Attracting investors to your business
Chief executive of the Photon Group, Matthew Bailey, has been on an acquisition trail, announcing two more acquisitions for the year this week – Sydney-based communications company Bellamy Hayden and London-based firm Corporate Edge.
“There are lots of good people and great businesses out there,” Bailey says. He receives business pitches every week from SMEs looking for funding to expand their businesses, however the majority of businesses Photon invests in are not for sale. “They are focused on what they are doing and making money,” says Bailey.
Photon Group director Siimon Reynolds called Sydney business owner Ro Markson in June 2007, asking her to come and chat to Photon’s chairman Tim Hughes, Bailey and himself about her communications business. “It was out of the blue,” says Markson. “I was not looking for an investor,” she says.
Just weeks later on 1 August 2007, a $3 million deal was announced. Photon bought the business with Markson staying on as a salaried CEO. Markson will run one of 33 businesses that make up the rapidly expanding Photon Group, which has made nine acquisitions so far this year and is worth more than $465 million.
The sale process involved a review of Markson’s business, which was only 12-months old, a new incarnation of the Markson Sparks business following her split from husband Mark Markson and their business that was established in 1982.
Ro Markson says that critical to the deal only taking a matter of weeks was the fact that she was legally and financially well organised. She also passed what she calls Photon’s “emotional due diligence” by demonstrating her drive and commitment to the business. (Photon likes to keep established management at the helm after the sale.)

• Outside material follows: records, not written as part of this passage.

We ran optB88-vdW//rev-vdW-DF2 on the reaction Al(dmap)Cl* → Al(dmap)* + Cl* on Al-terminated θ-CuAl2(001) (dmap: 1-dimethylamino-2-propoxide) (remark: the same calculation in rev-vdW-DF2 missed its lab check; the surface itself rearranges; an earlier saddle may be higher) and found that its Ea from the adsorbed reactant is 0.44 eV.

When the reaction Ru(tmm)(CO)3 → Ru(tmm)(CO)2* + CO* (Ru(tmm)(CO)3 = tricarbonyl(trimethylenemethane)ruthenium) at a full inhibitor layer of butanethiol (bound by BuSH → C4H9S* + H*; 5.1 per nm²) on bare C54-TiSi2(001) slab (1.57 nm² supercell) is calculated with r2SCAN+rVV10 (remark: not checked against measurements; a surface atom is drawn up, over an unknown barrier; from a constrained structure, not a true saddle; other bonds change too; the slab has a lower form), the apparent activation energy relative to the separated reactants is 3.50 eV, the activation barrier relative to the adsorbed state is 3.93 eV and the ETS(inhibited) − ETS(uninhibited), each at its best site is 5.89 eV.

When the reaction Ni(iPr-amd)2* → Ni(CH3CH(CH3)NC(CH3)NC(CH3)CH3)(iPr-amd)* + H* on Al/Ni-terminated NiAl(110) precovered with 2.4 CH3 per nm² (1.64 nm² cell, iPr-amd: N,N'-diisopropylacetamidinate) is calculated with r2SCAN+rVV10//rev-vdW-DF2 (remark: the same calculation in rev-vdW-DF2 missed its lab check on clean surfaces' barriers; the surface itself rearranges; the clean surface was searched harder than the layer), the transition-state energy relative to that on the clean surface, both referenced to the gas phase is 0.04 eV.

When gaseous YCp2(iPr) is calculated with PBE0-D3(BJ), the shortest centre–ligand Y–C bond length is 2.368 Å, the maximum centre–ligand Y–C bond distance is 2.641 Å, the intrinsic atomic orbital partial charge on the central yttrium is 1.20 e and the Q_Bader of the central Y is 1.91 e.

formula; space group; case; functional; refractive index at 1550 nm (for photon energies below the direct gap); Δn at 1550 nm (for hν < direct Eg)
monoclinic RbB5C; Pm, No. 6; gap: G0W0, wavelength: 1550, thickness: 500; r2SCAN with independent particles and G0W0's gap, at 1550 nm; 2.42; 0.023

DFT results

Task: estimate the HSE06 result for cubic LiPdAl2 (space group Fm-3m).
Answer: N(E) within ~0.2 eV of EF 0.192 states/eV per atom and Fermi-surface average of vF 12.53 10⁵ m/s

Q: What does MS1 give for orthorhombic HfNb2Mo3 (space group Amm2) (on the lattice of TiNb2Mo3)?
A: The N(E) within ~0.2 eV of EF is 0.851 states/eV per atom.

Task: estimate the HSE12s result for hexagonal LaAg2Al3 (space group P6/mmm).
Answer: lowest zone-center optical phonon frequency (negative if imaginary) 89.28 cm⁻¹

Q: What does PBE0 give for orthorhombic Na2AgCl3 (space group Immm) (-2% biaxial strain in the (001) plane)?
A: The mean atomic volume is 21.8 A^3/atom.

Task: estimate the LDA result for tetragonal ordered Mg0.5Cd0.25Zn0.25Te (space group P-4m2) (at 1.5 GPa).
Answer: computed electronic band gap 1.55 eV

Task: estimate the vdW-DF-cx result for Ga2AlN3 (space group Imm2) (-1% biaxial strain in the (001) plane).
Answer: computed electronic band gap 2.61 eV
In experiments on Ga2AlN3 (alloy, P63mc), the band gap is 4.09 eV (film, photoluminescence peak).

Task: estimate the PBEsol result for trigonal SnGe6C (space group P3m1) (remark: without LO-TO splitting).
Answer: highest-frequency Γ mode without LO–TO splitting 585 cm⁻¹

Q: What does PBEsol give for monoclinic Na3Ag2F4Br (space group Cm) (remark: doubtful: the cell and its end members may not have kept one structure)?
A: The energy relative to the composition-weighted average of Ag5F4Br and Na5F4Br in their I4/m forms is 5.626 meV/atom.

Q: What does r2SCAN give for rock-salt HfN (space group Fm-3m) (+1% biaxial strain in the (111) plane)?
A: The electrical resistivity at 300 K is 16.6 μΩ·cm.
When unstrained HfN (NaCl type, Fm-3m) is measured, the resistivity is 32 μΩ cm.

Q: What does PBEsol give for tetragonal MgCu2HfTe4 (space group I-42m) (-1% biaxial strain in the (001) plane) (remark: doubtful)?
A: The one-third of the trace of the high-frequency dielectric tensor is 10.32 and the zero-frequency electronic refractive index (directional average) is 3.212.

Task: estimate the r2SCAN+D3(BJ) result for orthorhombic B2NP (space group Pmc21).
Answer: enthalpy of formation -0.47 eV/atom

Task: estimate the r2SCAN result for tetragonal Ba3Sc2Cu2O5Se2 (space group I4/mmm).
Answer: hole effective mass (harmonic mean over directions) 0.967 m_0

Q: What does HSE06 give for triclinic Bi4O7 (space group P-1) (+1.5% biaxial strain in the (100) plane)?
A: The computed minimum direct energy gap is 2.421 eV.
Experiment gives unstrained Bi4O7 (P-1) a band gap of 1.89 eV (optical gap quoted from earlier work).

Q: What does HSE06 give for tetragonal Fe2Cu3 (space group I4/mmm)?
A: The mean atomic volume is 12.5 A^3/atom.

Task: estimate the HSE06 result for tetragonal Cs2AuCl (space group P4/mmm).
Answer: enthalpy of formation -1.14 eV/atom

Q: What does PET-OMat-S (machine-learned potential) give for trigonal dititanium nitride (space group P-3m1)?
A: The mean atomic volume is 12.5 A^3/atom.
In experiments on Ti2N (I41/amd), the volume is 12.58 Å³/atom (diffraction).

Markson did her own due diligence on Photon too. Before making the decision, she spoke to other members of the Photon stable (mainly marketing companies) which, according to Markson, share a drive and like-minded approach. “They are looking for highly motivated business owners, people who want to grow,” she says. Markson wants to protect what she calls the “magic” of her company. “The deal is about being supported and having resources that we wouldn’t normally have,” she says.
After her whirlwind experience, Markson says that things went so well because “I have my house in order”, both legally and financially. “If they weren’t in impeccable order, it couldn’t have happened.” Now she has cash, new infrastructure and an expanded network to help to build her business.
Markson has a fast-growing business (staff numbers have doubled in 12 months), clear plans for the future, a portfolio of blue-chip clients, an industry profile and more than 25 years experience in the sector. Not every SME is going to look that good on paper, and certainly can’t sit back and wait for the phone to ring if they need a capital injection or want to sell up.
Big plans, and not much else
Corey Lavinsky, CEO of Los Angeles-based venture capital research firm Growthink Research, says that often entrepreneurs who start looking for first and second round investment have all these big plans for their businesses, but nothing on paper. Their business plans are patchy and they don’t know how to pitch their businesses to investors. In this case, even if an investor came knocking on their door, their business wouldn’t be prepared for the process.
Managing director of Tooronga Corporate Finance, David Lightfoot, works with a range of Australian SMEs wanting to expand their businesses and has been working in mergers and acquisitions in Melbourne for the past 11 years.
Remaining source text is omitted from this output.